You enter the exhibit and go through a gigantic cartoon hell-mouth from one of Burton’s movies, Trick or Treat. Moving through a hallway installed with small televisions, you watch episodes of The World of Stainboy, animation inspired by Tim Burton’s book of poems.

Tim Burton is a famous and out-of-this world filmmaker, illustrator, painter, photographer and sculptor. His huge success with the recent film Alice and Wonderland, a fantasy adventure film combining live action and animation, as well as his movies Sweeney Todd, Charlie and the Chocolate Factory, and Batman, have people lining up at 9:00 a.m. to get tickets for 11:30 a.m. Why all the fuss?

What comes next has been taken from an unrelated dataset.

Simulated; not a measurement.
{"material": "amorphous Ca₀.₇Al₀.₃O₀.₉₉N₀.₁₁ on GaN", "family": "amorphous insulators on GaN and silicon carbide", "design": {"channel": "GaN", "host": "Ca", "guest": "Al", "share": 0.3, "nitrogen": 0.1}, "what": "one periodic stack of amorphous Ca₀.₇Al₀.₃O₀.₉₉N₀.₁₁ and GaN(0001), with two interfaces", "formula": "Al18Ca42Ga120H18N128O66", "method": "Quenched from the melt with the learned potential PET-MAD, and partly relaxed in r²SCAN with the channel's inner planes held. The barriers use this stack's line-up, HSE06 edges for the channel, and dielectric-dependent PBE0 edges for the vibrating glass. The channel is two mirrored halves, whose backs are capped with hydrogen and face each other across a gap.", "check_against_measurements": {"summary": "Barriers for holes were compared with 18 photoemission values from three groups, mostly of simple oxides on GaN. A change of insulator within one group's values was 0.63 eV off, against 1.03 eV for predicting no change, but among the metal oxides alone it was hardly better than predicting no change. Barriers for electrons failed the same check (1.6 eV off, no better than no change), and oxynitrides, the interface's own dipole and the other properties are unchecked.", "properties": {"barrier for holes": {"bar": "missed, with an error in a change of 0.63 eV, where 0.5 was allowed and predicting no change gives 1.03", "least_change_taken_as_resolved": "0.65 eV"}}, "failed": {"barrier for electrons": "an error in a change of 1.63 eV, against a bar of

With over 700 drawings, photographs, puppets, film clips, and more, the exhibit captures Burton’s diversity as an artist and his morbid yet fascinating style.

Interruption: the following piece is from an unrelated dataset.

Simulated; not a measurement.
{"material": "N in Rh at 650 K", "family": "solutes at the grain boundaries of liners, plugs and other chip metals", "design": {"metal": "Rh", "solute": "N", "kelvin": 650}, "subject": "A solute's segregation to high-angle grain boundaries of a metal", "method": "The DFT code: r²SCAN with PAW at 420 eV and Gaussian smearing of 0.2 eV, extrapolated to none, with spin where the host is Co, and a starting spin on solutes that may keep one. One solute lies in a crystal of 96 to 128 atoms, or at one of three high-angle boundaries in a periodic bicrystal of 80 to 112. The learned potential PET-OMat (or PET-MAD, for Ti, and for O and F in Co, Mo and W) picks up to four sites at each, and DFT relaxes them. The boundaries' widths, the harmonic vibrations and the thermal expansion come from such a potential. White and Coghlan's isotherm combines the sites. Each energy is corrected, from DFT's stress, for the strain that the cell would release if the grain could swell or the boundary widen. The boundary's stiffness is the potential's.", "check_against_measurements": {"summary": "No usable free energy of one solute was found measured in any of these metals, so the checks are on others. On fourteen pairs in Cu, Ni, Al, Pt and Nb, the change between two solutes was 0.28 eV off, against 0.46 for predicting no change, and on ten in Fe it was 0.55 against 0.35, mostly since P and S were 1.1 and 0.7 eV too strong, with nearly every large change in the right direction. The measured values were about 0.6 of ours, so the error grows with the strength. Four pairs in hcp metals were checked, which is too few for a verdict. Ca and Y in Mg (−0.37 and −0.25 eV) were near the −0.32 and −0.27 that we derived from single boundaries' profiles (Mouhib 2024, whose own value from the peak is about −0.16, and Robson 2016). Co and Cr in Zr were too strong by 1.2 and 0.5 eV, against tracer diffusion's −0.07 and 0 (Corvalán Moya 2007), and the cause is unchecked. In an as-grown Ru film, which needn't be at equilibrium, one impurity that segregates in our calculation wasn't enriched at the boundaries (Wang and co-workers). Nothing checks the deepest site or the added volume, and the clean boundaries' energies, which the reports print, failed a check against hot metals, by threefold in W and Mo.", "properties": {"free energy of segregation to the boundaries": {"bar": "unchecked", "least_change_taken_as_resolved": "0.7 eV"}}, "failed": {"a clean boundary's energy": "an error in a change of 0.60 in the logarithm, against a bar of 0.30 and 0.50 for predicting no change"}}, "limits": "Three ordered boundaries stand for a polycrystal's. The sites fill independently, so solutes neither attract nor repel one another, beyond their own images 5 to 10 Å away. Whether the solute would dissolve or precipitate isn't tested. A site is set aside if the boundary rebuilds around it and stays so without the solute. In the small cell one grain can slide about 1 Å towards a solute. Such sites are kept, and their number is rough. A solute with no preference comes out near −0.05 eV, since the sites that are counted can make several monolayers. The boundaries in Ti, hcp Co and Au include twins or other boundaries of low energy, since some that are more general rebuild in the potential. r²SCAN in the DFT code gives hcp Co a fault of −75 mJ/m², against a measured 27 (Korner 1983), and magnetises Pd, which is held nonmagnetic here. The causes are unchecked. A solute with spin starts from one state in each cell, and no lower one is sought. In test cells of non-magnetic metals, of which only Cu's had a grain boundary, other starts lowered none by more than 0.13 eV, except Co in Au (0.7 eV). At the twist boundaries of Ti and hcp Co, the k-mesh lacks some of the cell's symmetry along its long axis, which the DFT code may warn of. The effect wasn't measured.", "values": [{"property": "volume that one dissolved atom adds", "value": 8.607, "unit": "Å³"}, {"property": "free energy of segregation to the boundaries", "value": -1.047, "unit": "eV"}, {"property": "segregation energy at the deepest site that was calculated", "value": -1.163, "unit": "eV"}], "free_energy_of_segregation_eV_by_kelvin": {"400": -1.073, "500": -1.063, "600": -1.052, "700": -1.041, "800": -1.032, "900": -1.024}, "report": "Rh is fcc here, with a = 3.800 Å and a bulk modulus of 282 GPa.\nIn the grain, N (interstitial, 6 neighbours at 2.00 Å and the next at 3.35) changes the volume by +8.61 Å³, or +63% of one Rh atom's. The learned potential PET-OMat relaxed that cell, and r²SCAN relaxed it further.\nAnother site there (interstitial, 4 neighbours at 1.86 Å and the next at 3.18) is 0.08 eV higher.\nThe energy to move one N from the grain to each site, without vibrations, so that a negative one attracts it. The learned potential PET-OMat picked and first relaxed these sites, and r²SCAN in the DFT code relaxed them further wherever its forces asked for that. A site's number names a place in that clean boundary, and is the same for every solute in this metal. Its count can take in other sites that are nearly alike.\n  Σ5(210) tilt, clean 1.48 J/m² at 0 K:\n    -1.16 eV, counted as 6.2 sites/nm² (interstitial, 6 neighbours at 2.01–2.12 Å and the next at 3.45)\n    -1.12 eV, counted as 6.2 sites/nm² (interstitial, 5 neighbours at 1.91–2.27 Å and the next at 3.07)\n    -0.72 eV, counted as 12.4 sites/nm² (interstitial, 5 neighbours at 1.92–2.01 Å and the next at 3.03)\n  Σ9(221) tilt, clean 1.19 J/m² at 0 K:\n    -1.05 eV, counted as 9.2 sites/nm² (interstitial, with like sites only 2.69 Å apart, 5 neighbours at 1.99–2.04 Å and the next at 3.10)\n    -0.66 eV, counted as 9.2 sites/nm² (interstitial, with like sites only 2.69 Å apart, 5 neighbours at 1.98–2.06 Å and the next at 2.79)\n    -0.62 eV, counted as 9.2 sites/nm² (interstitial, with like sites only 2.69 Å apart, 6 neighbours at 2.05–2.16 Å and the next at 2.88)\n  Σ5(100) twist, clean 1.22 J/m² at 0 K:\n    -1.03 eV, counted as 5.5 sites/nm² (interstitial, 4 neighbours at 1.89 Å and the next at 3.18)\n    -0.81 eV, counted as 11.1 sites/nm² (interstitial, with like sites only 2.53 Å apart, 5 neighbours at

“The Tim Burton exhibition was absolutely brilliant. It was nothing like what I had ever seen before,” commented Sofia Taylor ’13, who recently visited the exhibit.

His style is unique, and the exhibit captures it perfectly. The paintings stand out against black lights, and eyeballs and monsters decorate a carousel. Even the brilliant artwork from his teenage years shows his signature style of dark humor, and many of these early works have inspired characters in Burton’s films, such as The Nightmare Before Christmas.

In addition to art and film, the exhibit contains props from his various film productions, including objects from Beetlejuice, a mask from Batman, a sweater from Ed Wood, and even a life sized Johnny Depp dressed as Edward Scissorhands.

Tim Burton at the Museum of Modern Art closes on April 26, 2010, and is an experience like no other, showcasing the brilliance of this morbidly and diversely talented artist.